Task prompt: Between which three parts of the game does the text on The Last Tinker say there is a nice balance?

Document text:
As a platformer, The Last Tinker has a solid grasp of the basics. Powers are doled out at a good pace, so there's plenty of time to experiment with one set before another set must be mastered. There's a nice balance between combat, puzzles and platforming, so neither section drags on for too long. None of these encounters is dreadfully tough for genre vets, but a few sections can present an initial challenge, so the target audience will find it just right. Despite this, the developers found the time to throw in some smaller sections with completely different gameplay mechanics, including rhythm and stealth. They aren't exactly fleshed out to the point where they are overwhelmingly exciting, but they work well enough due to their inherent brevity and the unlimited lives.

There are a few things that the game could work on, though. The most obvious thing is the sense of weightlessness in the Koru's movements. The controls feel good, but seeing Koru walk looks odd, almost like a stunted run. Moving from platform to platform and jumping also looks too effortless, and the constant sliding between enemies belittles the impact of the moves being performed. Speaking of jumping, the lack of a jump button is an odd thing to have in a platformer, especially when manual jumping can only be performed during rail sliding sections. The alternative of having one button perform all leaps while it's held down is equally puzzling. The game may be aimed at younger players, and it takes away some of the frustration from what could be some tricky jumping sections, but it still feels too easy for those who have some experience in the genre. Finally, this is the kind of game that only feels right if you're using a gamepad. Not only are some of the commands awkward with a keyboard/mouse setup, but the keys also can't be remapped.

Data under study:

Simulation summary

Crystal & Symmetry & Case & Method & Remark & Result \\
\hline
4H-SiC & - & nitrogen–hydrogen complex (N(C)–H(i)), 4H polytype, charge +1, spin 1/2, on the quasi-cubic site of C, about Cs symmetry, nucleus: C with 4 Si at 1.87 to 1.90 Å, 2.32 Å from the atom with the most spin, mean of 2 alike & HSE06 & this charge is never the stable one & isotropic ¹³C hyperfine coupling a 17.1 MHz; axial ¹³C hyperfine coupling b (A∥ = a + 2b) 4.76 MHz; net spin on the atom (in its Voronoi cell) 0.042 electrons; net s spin on the atom (in its PAW sphere) 0.003 electrons; net p spin on the atom (in its PAW sphere) 0.022 electrons \\
C & Fd-3m, No. 227 & fluorine on a lattice site, charge 0, spin 3/2, about C3v symmetry, nucleus: C with 4 C at 1.54 to 1.55 Å, 2.52 Å from the atom with the most spin, mean of 3 alike & r2SCAN on HSE06 geometries & a state with opposed spins is lower; not HSE06's ground state; in a test radical the isotropic part was over 25% off the all-electron value & isotropic ¹³C hyperfine coupling a 8.49 MHz; axial ¹³C hyperfine coupling b (A∥ = a + 2b) -0.48 MHz \\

## monoclinic As2Se3 [C2/m], manganese at the arsenic position (Mn_As) (6-fold site), sublattice concentration 1/12
PBEsol+SOC results
net spin magnetisation per cell: 3.997 Bohr magnetons
largest on-site spin moment: 3.586 Bohr magnetons
largest magnitude of the atomic orbital moment μL: 0.026 Bohr magnetons

## orthorhombic V2Mg3O8 [Cmce], hafnium at the vanadium position (Hf_V), sublattice concentration 1/4
r2SCAN results
net spin magnetisation per cell: 1 Bohr magnetons
largest on-site spin moment: 0.331 Bohr magnetons

## cubic perovskite MnTlCl3 [Pm-3m], indium at the manganese position (In_Mn), sublattice concentration 1/6
N12 results
net spin magnetisation per cell: 3.999 Bohr magnetons
largest on-site spin moment: 4.290 Bohr magnetons

## Na2Te3Mo3O16 [C2], neutral O vacancy (site 6 of 8), 24-atom cell
r²SCAN-L results
net spin magnetisation per cell: 0.000 Bohr magnetons
largest on-site spin moment: 0.777 Bohr magnetons

## monoclinic SnPdSe3 [C2/m], gallium at the palladium position (Ga_Pd), sublattice concentration 1/6
r²SCAN+rVV10 results
net spin magnetisation per cell: 1 Bohr magnetons
largest on-site spin moment: 0.200 Bohr magnetons

## Ba2LaTaO6 [R-3], Ir substituting for Ta, 1 in 4
r2SCAN results
net spin magnetisation per cell: 2 Bohr magnetons

## rhombohedral Co3FeSi4 [R3], neutral iron vacancy (V_Fe), cell size N_atoms = 32
HISS results
remark: doubtful
net spin magnetisation per cell: 10 Bohr magnetons

## wadsleyite (Mg2SiO4) [Imma], Mn substituting for Si, 1 in 8
PBEsol results
net spin magnetisation per cell: 3 Bohr magnetons
largest on-site spin moment: 2.296 Bohr magnetons

## tetragonal Ba3SiO5 [I4/mcm], germanium at the oxygen position (Ge_O) (next to 6 Ba), sublattice concentration 1/20
PBEsol results
net spin magnetisation per cell: 2 Bohr magnetons
largest on-site spin moment: 0.946 Bohr magnetons

## monoclinic VAlSrO5 [C2/c], neutral strontium vacancy (Vac_Sr), cell size N_atoms = 32
r2SCAN results
net spin magnetisation per cell: 2 Bohr magnetons
largest on-site spin moment: 0.745 Bohr magnetons

## alpha-NiMoO4 [C2/m], Al substituting for Ni (site 1 of 2), 1 in 4
PBEsol+U results
net spin magnetisation per cell: 5 Bohr magnetons
largest on-site spin moment: 1.617 Bohr magnetons

## Sr4PbS5 [I4/mmm], Sb substituting for S (next to 6 Sr), 1 in 25
r²SCANh results
net spin magnetisation per cell: 1 Bohr magnetons
largest on-site spin moment: 0.527 Bohr magnetons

Exercise output: Combat, puzzles and platforming.